The rebellion was marked by atrocities on both sides, with the British taking savage reprisals for the massacres perpetrated by the rebels. The yearlong insurrection resulted in the dissolution of the British Empire and establishment of the British Raj that ruled India for the next 90 years.
While historical and cultural studies of the 1857 revolt have typically told the story using British sources, few have examined its impact on Indian identity. That is what Pranav Jani set out to do in this ambitious book project, which traces evolving Indian representations of the revolt.
Jani has identified three phases of Indian representation of the 1857 revolt. From the mid-19th century to the 1905 partition of Bengal, a period of censorship and repression in colonial India, views of 1857 were marked by political pessimism and loyalism as indigenous elites were displaced. Letters, essays, newspapers and novels were dominated by the pro-British accounts of Bengali intelligentsia who, as Jani notes, formed the Indian National Congress in 1885.
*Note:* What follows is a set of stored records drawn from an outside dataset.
DFT results

crystal; space group; case; method; remark; result
Ta2N; No. 164; random distribution of nitrogen vacancies, 9% of N sites, equivalent to 3.0 per 100 total lattice sites, no thermal vibrations, isotropic average; PBEsol + Kubo-Greenwood; "not checked against measurements; over 15% unsure, as the sampled cells differ"; "residual resistivity ρ0 49.7 micro-ohm cm; ratio of residual resistivity ρ0 to defect content 16 μΩ cm per % of sites"
one Bi atom on free-standing monolayer InSe with one Se vacancy in the upper face; -; -; r²SCAN+rVV10; "this method missed its lab check; the path crosses beside the opening; may not be converged"; "transition-state energy for penetration relative to the free atom 0.82 eV; relative energy of the pass-through transition state (zero: Bi atom in its bulk) 3.37 eV; relative energy of the pass-through transition state (zero: adatom on pristine sheet) 1.10 eV"
the gas-phase dissociation TaCl4(OtBu) → TaCl3(OtBu) + Cl; -; -; B2GP-PLYP-D3(BJ)//ωB97X-D3(BJ); not checked against measurements; bond strength (BDE, 0 K) 4.04 eV
α-quartz SiO2; No. 154; nearest-neighbor As_Si–F_O pair, charge -1, spin 1/2, about C1 symmetry, nucleus: O with 2 Si at 1.61 Å, 3.53 Å from the atom with the most spin; HSE; this charge is never the stable one; site-projected net spin of p character (PAW sphere) 0.004 electrons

First-principles data

At the PET-OMAD-S (machine-learned potential) level, WTi3Si4 (Pmm2) (remark: without LO-TO splitting) shows a highest-frequency Γ mode without LO–TO splitting of 444 cm⁻¹.

According to revPBE, LaYCr2O6 (R3) has a calculated bandgap energy of 1.5 eV.

According to GGA-PBE, calcite-type InBO3 (R-3c) has a second-order elastic constant C33 of 173.8 GPa, a second-order elastic constant C44 of 61.33 GPa, a Hill-averaged Poisson ratio of 0.303, a longitudinal sound speed in the polycrystalline material of 6.718 km/s, a shear sound speed (polycrystalline) of 3.571 km/s and an elastic Debye temperature θD of 536.1 K.

According to GGA-PBE, RuMn3Te8 (R-3) has a calculated bandgap energy of 0.0 eV.

At the PET-OMat-S (machine-learned potential) level, CoNi2B3 (C2/m) shows a V/N of 8 Å³ per atom.

At the GGA-PBEsol level, Cd3In2GeO8 (Cm) (-0.5% biaxial strain in the (001) plane) shows a V/N of 13 Å³ per atom.

According to GGA-PBEsol, ScSbO4 (I-4) has a Hill shear modulus of 5.48 GPa, a Young's modulus E in the Hill approximation of 13.46 GPa, a second-order elastic constant C11 of 22.23 GPa, a second-order elastic constant C12 of -5.09 GPa and a second-order elastic constant C13 of 5.27 GPa.

At the PET-OMAD-S+D3(BJ) (machine-learned potential) level, WMoS2Te2 (P-6m2) shows a lowest optical-branch frequency at the BZ center (negative for an imaginary mode) of 37.40 cm⁻¹.

According to PET-MAD-S 1.6 (machine-learned potential), SnGeSeTe (P4/mmm) has a lowest optical-branch frequency at the BZ center (negative for an imaginary mode) of -121.2 cm⁻¹.

According to PET-OMat-S (machine-learned potential), Zr3Hf (Pm-3m) has a lowest optical-branch frequency at the BZ center (negative for an imaginary mode) of 91.55 cm⁻¹.

At the PBE+U level, RbCoS2O8 (C2/m) shows a V/N of 16 Å³ per atom.

At the r²SCAN level, Na2Mg2CS (P4mm) shows an electron effective mass of 0.21 mₑ.

At the GFN1-xTB (tight binding) level, MnP-type NiSi ((001) biaxial strain, ε = +1%) (remark: doubtful: it relaxed to a cell whose proportions differ from the given one's by over 8%) shows a V/N of 14 Å³ per atom. As measured, unstrained NiSi (Pnma) has a volume of 12.10 Å³/atom (diffraction).

According to DFT-LDA, VHf2NbO8 (Cmm2) has an enthalpy of formation of -3.4 eV atom⁻¹.

According to WC, Y3Sc2InAs6 (P3m1) has a density of states N(E) averaged over approximately EF ± 0.4 eV of 0.197 states/eV per atom.

According to GGA-PBEsol, Fe2Co2PtNi3 (P4mm) has a magnetic moment per atom of 1.4 μB/atom.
DFT results

crystal & symmetry & case & functional & remark & result \\
\hline
Ga2AlSbAs2 & I-4m2 & (100) surface, 6.2 Å film & DFT (r2SCAN) & - & calculated band gap 0.22 eV \\
scandium indium nitride (Sc$_{2}$InN$_{3}$) & No. 164 & (10$\bar{1}$0) face, 8.4 Å film & HSE06+D3(BJ)-ATM & - & valence band maximum below the vacuum level 3.99 eV \\
CoAg intermetallic & No. 187 & (11$\bar{2}$0) face, 8.1 Å film & MACE-MPA-0 (machine-learned potential) & - & surface energy σ 0.74 J/m² \\
cesium hexachloroiridate(IV) & Fm-3m, cubic & (111) face, 11.7 Å slab & DFT-PBE & - & work function 5.52 eV \\
gallium telluride (GaTe) & - & neutral antisite Ga on the Te sublattice (Ga$_{\mathrm{Te}}$) in a sheet, 36-atom cell & DFT-PBEsol & - & highest spin moment of any atom 0.107 μ_B \\
GaBN2 & P3m1 & neutral B-on-Ga antisite, 36-atom cell & DFT (r2SCAN) & - & average outward relaxation of the first-neighbor shell around the defect -0.217 Å; displacement d$_{max}$ of the most displaced host atom 0.223 Å \\
SnSb$_{2}$Se$_{2}$Te$_{2}$ & No. 160 & - & DFT (LDA) & - & formation enthalpy -0.22 eV atom⁻¹ \\
zirconium platinum silicide (ZrPtSi$_{2}$) & No. 31 & (0 1 0) face, 11.6 Å film & DFT-PBE & - & average DOS within approximately ±0.2 eV of the Fermi level 0.415 states/eV per atom \\
Ge$_{3}$Si$_{3}$N$_{8}$ & No. 44 & neutral Si vacancy (V$_{\mathrm{Si}}$) (4-fold site), 28-atom cell & DFT-PBE & - & average outward relaxation of the first-neighbor shell around the defect 0.346 Å; displacement d$_{max}$ of the most displaced host atom 0.468 Å \\
K2AlF5 & P4/mmm & - & DFT-PBE & - & formation enthalpy -3.21 eV atom⁻¹ \\
Al$_{5}$BN$_{6}$ & No. 146 & In replacing Al (In$_{\mathrm{Al}}$) (site 3 of 3), 1 in 20 & HSE06@PBE & - & calculated largest eigenvalue gap in the neighborhood of the Fermi level 5.199 eV; calculated E$_{LUMO}$ − E$_{HOMO}$ 5.199 eV \\
InBTeF$_{4}$ & No. 216 & neutral In vacancy (V$_{\mathrm{In}}$), 28-atom cell & PW91 & doubtful: the average over energy may be far from the value at the Fermi level itself, and can even change the other way & average DOS within approximately ±0.4 eV of the Fermi level 0.379 states/eV per atom \\
cadmium mercury telluride (CdHgTe$_{2}$) & - & film with its surfaces parallel to the (11$\bar{2}$0) planes, about 7 Å thick ({110} on the underlying cubic axes), with Se for the outermost Te & DFT-PBEsol & - & valence band maximum below the vacuum level 5.50 eV \\
Ga$_{2}$TeSe & No. 160 & atomically thin sheet, 1 layer & r2SCAN+D3(BJ)-ATM & doubtful & electron affinity χ 3.61 eV \\
indium gallium arsenide (InGaAs$_{2}$) & No. 26 & - & PBE+D3 & - & V/N 26.3 Å^3/atom \\
tantalum vanadium carbide (TaVC) & No. 164 & Zr replacing vanadium (Zr$_{\mathrm{V}}$), 1 in 8 & DFT-PBE & doubtful: it includes the strain energy of another functional's geometry & energy of substitution 0.33 eV \\
HfIr3Co3As4 & Amm2 & - & DFT-PBE & - & average DOS within approximately ±0.4 eV of the Fermi level 0.626 states/eV per atom \\
Zn$_{4}$S$_{3}$Se & No. 156 & - & hybrid DFT (HSE06) & - & calculated band gap 2.82 eV \\
MoReS$_{2}$Te$_{2}$ & No. 44 & P replacing S (P$_{\mathrm{S}}$) (next to 1 Mo and 2 Re), 12.5% P & DFT-PBE & - & average DOS within approximately ±0.4 eV of the Fermi level 0.471 states/eV per atom \\
AlPO4 & P21 & (001) surface, 4.5 Å film & WC & - & valence band maximum below the vacuum level 8.26 eV \\
NbSi3C4 & P3m1 & V substituting for Nb, 1 in 4 & DFT (r2SCAN) & - & lattice constant a 3.121 Å; c-axis lattice parameter 10.56 Å; ⟨d⟩ from the doped site to its 4 NNs 1.979 Å; per-atom volume change ΔV/V$_{0}$ -1.391 % \\
MgSiO$_{3}$ & No. 44 & Al replacing Si (Al$_{\mathrm{Si}}$) (site 1 of 2), 1 in 6 & MACE-MPA-0+D3(BJ) (machine-learned potential) & - & energy of substitution 0.32 eV \\
germanane (GeH) & No. 164 & atomically thin sheet, 2 layers & rev-vdW-DF2 & - & electron band mass 0.04 m_e \\
LaY intermetallic & No. 187 & (11$\bar{2}$0) face, 5.3 Å film & DFT-PBE & - & work function 2.88 eV \\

The second phase from 1905 to independence in 1947 was characterized by tensions in the many strands of anticolonial resistance. Although the 1957 revolt was not central to these debates, it became a touchstone for differences over ideology and tactics. Radical nationalist V.D. Savarkar, father of modern Hindu fundamentalism, celebrated the bloodiness of the revolt, while nonviolence leaders such as Jawaharlal Nehru saw the revolt as man at his worst.
The third phase since independence in 1947 has seen tremendous growth in the scholarly understanding of the 1857 revolt even as mainstream media and politicians have made it a symbol of nationalist pride. Events around the 100th anniversary of the revolt celebrated it as a nationalist uprising, even as subsequent anticolonial resistance was portrayed as non-violent.
Of particular interest to Jani are representations of 1857 icons such as Rani Lakshmibai, who led the local rebellion in Jhansi. A famous painting depicts the queen riding into battle with her infant son strapped to her back, and she has achieved near mythic status in song, film and novels. Infamous in Victorian England as a sort of Indian Jezebel, Lakshmibai is now the subject of a TV serial which depicts her as a role model for independent and confident Indian women.
This is Jani’s second grant from the Mershon Center for this project. The first in 2010-11 allowed him to spend a year doing research at the Nehru Memorial Library and National Archives of India, as well as battle sites where the revolt has been memorialized. The 2012-13 grant supported research at the British Library and Imperial War Museum in London.